Automated replenishment technology has the potential to lock in consumer loyalty, particularly with young families, as one-third of consumers with children under 16 would be interested in using a service that allowed them to set up automatic re-purchasing and delivery of everyday items such as tea/coffee when they run out.

Rachel Aldighieri, MD at the DMA, said: “Increased use of automated services gives brands more room to focus on building deeper, more emotional loyalty. But there will be challenges. Brands need to understand where new channels will be the most appropriate and effective in the short term, and which consumers will be best disposed to adopt them. The pace of technological change will continue to outstrip the legislation governing it, reinforcing the importance of self-regulation and evolving effective best practice in the data and marketing industry.”

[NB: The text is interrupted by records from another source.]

* Ag2TaV2S6 (space group P-1): r2SCAN zz component of the Ag electric-field-gradient tensor in its principal axis system 11.8 ×10²¹ V/m², electric field gradient asymmetry η at the silver nucleus 0.97, zz component of the Ta electric-field-gradient tensor in its principal axis system -8.14 ×10²¹ V/m², electric field gradient asymmetry η at the tantalum nucleus 0.79, absolute value of eQV_zz/h at the tantalum nucleus 624 MHz, highest ν_NQR(Ta) 125 MHz
* La6SbP2Se3 (space group C2/m, #12): r2SCAN+rVV10 zz component of the Sb electric-field-gradient tensor in its principal axis system 1.67 ×10²¹ V/m², electric field gradient asymmetry η at the antimony nucleus 0.27, absolute value of eQV_zz/h at the antimony nucleus 21.9 MHz, highest ν_NQR(Sb) 6.47 MHz, zz component of the P electric-field-gradient tensor in its principal axis system 0.46 ×10²¹ V/m², electric field gradient asymmetry η at the phosphorus nucleus 0.29
* Ba5BiI5 (space group C2/m, #12): r2SCAN+rVV10 zz component of the Bi electric-field-gradient tensor in its principal axis system 8.75 ×10²¹ V/m², electric field gradient asymmetry η at the bismuth nucleus 0.92, absolute value of eQV_zz/h at the bismuth nucleus 89.3 MHz, highest ν_NQR(Bi) 13.8 MHz
* Ta4CoC2 (space group Cmcm, #63): r2SCAN zz component of the Co electric-field-gradient tensor in its principal axis system 4.19 ×10²¹ V/m², electric field gradient asymmetry η at the cobalt nucleus 0.74, absolute value of eQV_zz/h at the cobalt nucleus 42.6 MHz, highest ν_NQR(Co) 8.59 MHz, zz component of the C electric-field-gradient tensor in its principal axis system -0.47 ×10²¹ V/m², electric field gradient asymmetry η at the carbon nucleus 0.09
* La2Ni2Te (space group P-6m2): r2SCAN+rVV10 zz component of the La electric-field-gradient tensor in its principal axis system -8.68 ×10²¹ V/m², electric field gradient asymmetry η at the lanthanum nucleus 0.00, absolute value of eQV_zz/h at the lanthanum nucleus 43.2 MHz, highest ν_NQR(La) 9.27 MHz, zz component of the Te electric-field-gradient tensor in its principal axis system 6.41 ×10²¹ V/m², electric field gradient asymmetry η at the tellurium nucleus 0.00
* ErPd2Ge (space group Pnma, #62): r2SCAN zz component of the Pd electric-field-gradient tensor in its principal axis system -5.39 ×10²¹ V/m², electric field gradient asymmetry η at the palladium nucleus 0.49, absolute value of eQV_zz/h at the palladium nucleus 86.0 MHz, highest ν_NQR(Pd) 24.7 MHz, zz component of the Ge electric-field-gradient tensor in its principal axis system 5.32 ×10²¹ V/m², electric field gradient asymmetry η at the germanium nucleus 0.60
* Tl2CaF8 (space group C2/m): r2SCAN zz component of the Tl electric-field-gradient tensor in its principal axis system -18.4 ×10²¹ V/m², electric field gradient asymmetry η at the thallium nucleus 0.41, zz component of the Ca electric-field-gradient tensor in its principal axis system 3.79 ×10²¹ V/m², electric field gradient asymmetry η at the calcium nucleus 0.29, absolute value of eQV_zz/h at the calcium nucleus 3.74 MHz, highest ν_NQR(Ca) 0.794 MHz
* CuNiP2O7 (space group P-1, #2): r2SCAN+U zz component of the Cu electric-field-gradient tensor in its principal axis system -17.7 ×10²¹ V/m², electric field gradient asymmetry η at the copper nucleus 0.45, absolute value of eQV_zz/h at the copper nucleus 94.4 MHz, highest ν_NQR(Cu) 48.8 MHz, zz component of the Ni electric-field-gradient tensor in its principal axis system 2.54 ×10²¹ V/m², electric field gradient asymmetry η at the nickel nucleus 0.97
* La2Co3Ru (space group Cm): r2SCAN zz component of the Ru electric-field-gradient tensor in its principal axis system -6.11 ×10²¹ V/m², electric field gradient asymmetry η at the ruthenium nucleus 0.85, absolute value of eQV_zz/h at the ruthenium nucleus 67.9 MHz, highest ν_NQR(Ru) 18.4 MHz
* Sr2MgPd3Zn4 (space group P-4m2, #115): r2SCAN zz component of the Sr electric-field-gradient tensor in its principal axis system 2.53 ×10²¹ V/m², electric field gradient asymmetry η at the strontium nucleus 0.21, absolute value of eQV_zz/h at the strontium nucleus 18.6 MHz, highest ν_NQR(Sr) 3.09 MHz, zz component of the Mg electric-field-gradient tensor in its principal axis system 0.23 ×10²¹ V/m², electric field gradient asymmetry η at the magnesium nucleus 0.00
* CoFeP2O7 (space group P1, #1): r2SCAN+U zz component of the Co electric-field-gradient tensor in its principal axis system 8.26 ×10²¹ V/m², electric field gradient asymmetry η at the cobalt nucleus 0.87, absolute value of eQV_zz/h at the cobalt nucleus 83.8 MHz, highest ν_NQR(Co) 16.5 MHz, zz component of the Fe electric-field-gradient tensor in its principal axis system 16.6 ×10²¹ V/m², electric field gradient asymmetry η at the iron nucleus 0.51
* Ag2CuPdCl6 (space group P1, #1): r2SCAN+U+rVV10 zz component of the Cu electric-field-gradient tensor in its principal axis system -8.21 ×10²¹ V/m², electric field gradient asymmetry η at the copper nucleus 0.19, absolute value of eQV_zz/h at the copper nucleus 43.7 MHz, highest ν_NQR(Cu) 22.0 MHz
* PbTi2O5 (space group Pmmn, #59): r2SCAN zz component of the Pb electric-field-gradient tensor in its principal axis system -13.1 ×10²¹ V/m², electric field gradient asymmetry η at the lead nucleus 0.02, zz component of the Ti electric-field-gradient tensor in its principal axis system -1.87 ×10²¹ V/m², electric field gradient asymmetry η at the titanium nucleus 0.27, absolute value of eQV_zz/h at the titanium nucleus 11.2 MHz, highest ν_NQR(Ti) 2.37 MHz
* Mg30CoFeO32 (space group P4/mmm): r2SCAN+U zz component of the Co electric-field-gradient tensor in its principal axis system 10.7 ×10²¹ V/m², electric field gradient asymmetry η at the cobalt nucleus 0.01, absolute value of eQV_zz/h at the cobalt nucleus 109 MHz, highest ν_NQR(Co) 23.3 MHz, zz component of the Fe electric-field-gradient tensor in its principal axis system 19.8 ×10²¹ V/m², electric field gradient asymmetry η at the iron nucleus 0.08
* HgGe2S4 (space group I4/m, #87): r2SCAN+rVV10 zz component of the Ge electric-field-gradient tensor in its principal axis system -1.97 ×10²¹ V/m², electric field gradient asymmetry η at the germanium nucleus 0.00, absolute value of eQV_zz/h at the germanium nucleus 9.35 MHz, highest ν_NQR(Ge) 1.56 MHz, zz component of the S electric-field-gradient tensor in its principal axis system -16.7 ×10²¹ V/m², electric field gradient asymmetry η at the sulfur nucleus 0.57
* LiAg3Te2 (space group C2/m, #12): r2SCAN zz component of the Li electric-field-gradient tensor in its principal axis system 0.06 ×10²¹ V/m², electric field gradient asymmetry η at the lithium nucleus 0.64, absolute value of eQV_zz/h at the lithium nucleus 0.058 MHz, highest ν_NQR(Li) 0.031 MHz
* FeIn2Te4 (space group I-42m): r2SCAN+rVV10 zz component of the Fe electric-field-gradient tensor in its principal axis system 15.1 ×10²¹ V/m², electric field gradient asymmetry η at the iron nucleus 0.01, zz component of the In electric-field-gradient tensor in its principal axis system -1.85 ×10²¹ V/m², electric field gradient asymmetry η at the indium nucleus 0.02, absolute value of eQV_zz/h at the indium nucleus 34.6 MHz, highest ν_NQR(In) 5.77 MHz
* Ca2Rh2Sn (space group P4/mbm): r2SCAN zz component of the Ca electric-field-gradient tensor in its principal axis system -3.65 ×10²¹ V/m², electric field gradient asymmetry η at the calcium nucleus 0.22, absolute value of eQV_zz/h at the calcium nucleus 3.60 MHz, highest ν_NQR(Ca) 0.768 MHz, zz component of the Rh electric-field-gradient tensor in its principal axis system -2.53 ×10²¹ V/m², electric field gradient asymmetry η at the rhodium nucleus 0.07
* CsRe(PO4)2 (space group P-3, #147): r2SCAN zz component of the Cs electric-field-gradient tensor in its principal axis system 7.10 ×10²¹ V/m², electric field gradient asymmetry η at the cesium nucleus 0.00, absolute value of eQV_zz/h at the cesium nucleus 0.589 MHz, highest ν_NQR(Cs) 0.126 MHz, zz component of the Re electric-field-gradient tensor in its principal axis system 28.7 ×10²¹ V/m², electric field gradient asymmetry η at the rhenium nucleus 0.09
* ZnH2Cl2 (space group P4_2/mmc, #131): r2SCAN+rVV10 zz component of the Zn electric-field-gradient tensor in its principal axis system 0.59 ×10²¹ V/m², electric field gradient asymmetry η at the zinc nucleus 0.00, absolute value of eQV_zz/h at the zinc nucleus 1.73 MHz, highest ν_NQR(Zn) 0.518 MHz, zz component of the H electric-field-gradient tensor in its principal axis system 3.23 ×10²¹ V/m², electric field gradient asymmetry η at the hydrogen nucleus 0.00
* Rb3Ag2HgCl9 (space group P-3m1, #164): r2SCAN+rVV10 zz component of the Ag electric-field-gradient tensor in its principal axis system -0.02 ×10²¹ V/m²
* Mg3Pd2Sn2 (space group C2/m, #12): r2SCAN zz component of the Pd electric-field-gradient tensor in its principal axis system 5.81 ×10²¹ V/m², electric field gradient asymmetry η at the palladium nucleus 0.18, absolute value of eQV_zz/h at the palladium nucleus 92.7 MHz, highest ν_NQR(Pd) 27.6 MHz, zz component of the Sn electric-field-gradient tensor in its principal axis system 22.8 ×10²¹ V/m², electric field gradient asymmetry η at the tin nucleus 0.18
* NASICON-type RbHf2(PO4)3: r2SCAN zz component of the Rb electric-field-gradient tensor in its principal axis system -6.72 ×10²¹ V/m², electric field gradient asymmetry η at the rubidium nucleus 0.00, absolute value of eQV_zz/h at the rubidium nucleus 21.7 MHz, highest ν_NQR(Rb) 10.8 MHz, zz component of the Hf electric-field-gradient tensor in its principal axis system -5.69 ×10²¹ V/m², electric field gradient asymmetry η at the hafnium nucleus 0.00
* CaAu4In5 (space group C2/m, #12): r2SCAN zz component of the Ca electric-field-gradient tensor in its principal axis system 3.26 ×10²¹ V/m², electric field gradient asymmetry η at the calcium nucleus 0.13, absolute value of eQV_zz/h at the calcium nucleus 3.22 MHz, highest ν_NQR(Ca) 0.689 MHz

Sam Madden, Commercial Director at Wiraya, said: “Using Artificial Intelligence (AI) and other emerging technology through relevant channels relies on a greater understanding of consumers and preferences in order to provide a more human approach. This will, in turn, enable greater trust and transparency to be communicated in a world where engagement is increasingly digital first. AI in particular will be key in offering businesses this human approach while scaling across a large customer base and businesses should see the challenge of incorporating this technology into their business as a huge opportunity too.”

Stephanie D’Sa, Head of Strategy & Insights at Epsilon, said: “The customer experience in 2017 has changed in ways that would have been unimaginable just a few years ago. Engagement plays an integral role in shaping loyalty today, which is only set to continue. People now have a growing expectation for personalised, relevant and consistent experiences with brands across all channels. They are still shopping in-store and online, and are increasing their buying frequency across the newest channel mobile; expecting value and loyalty at their fingertips. Brands can create entrenchment by leveraging real-time intelligence to unlock an exciting variety of instant rewards and recognition that’s consistently matched with positive customer experiences. The cost allocation between channel usage and go-to market strategy is crucial in achieving an ideal return on investment.”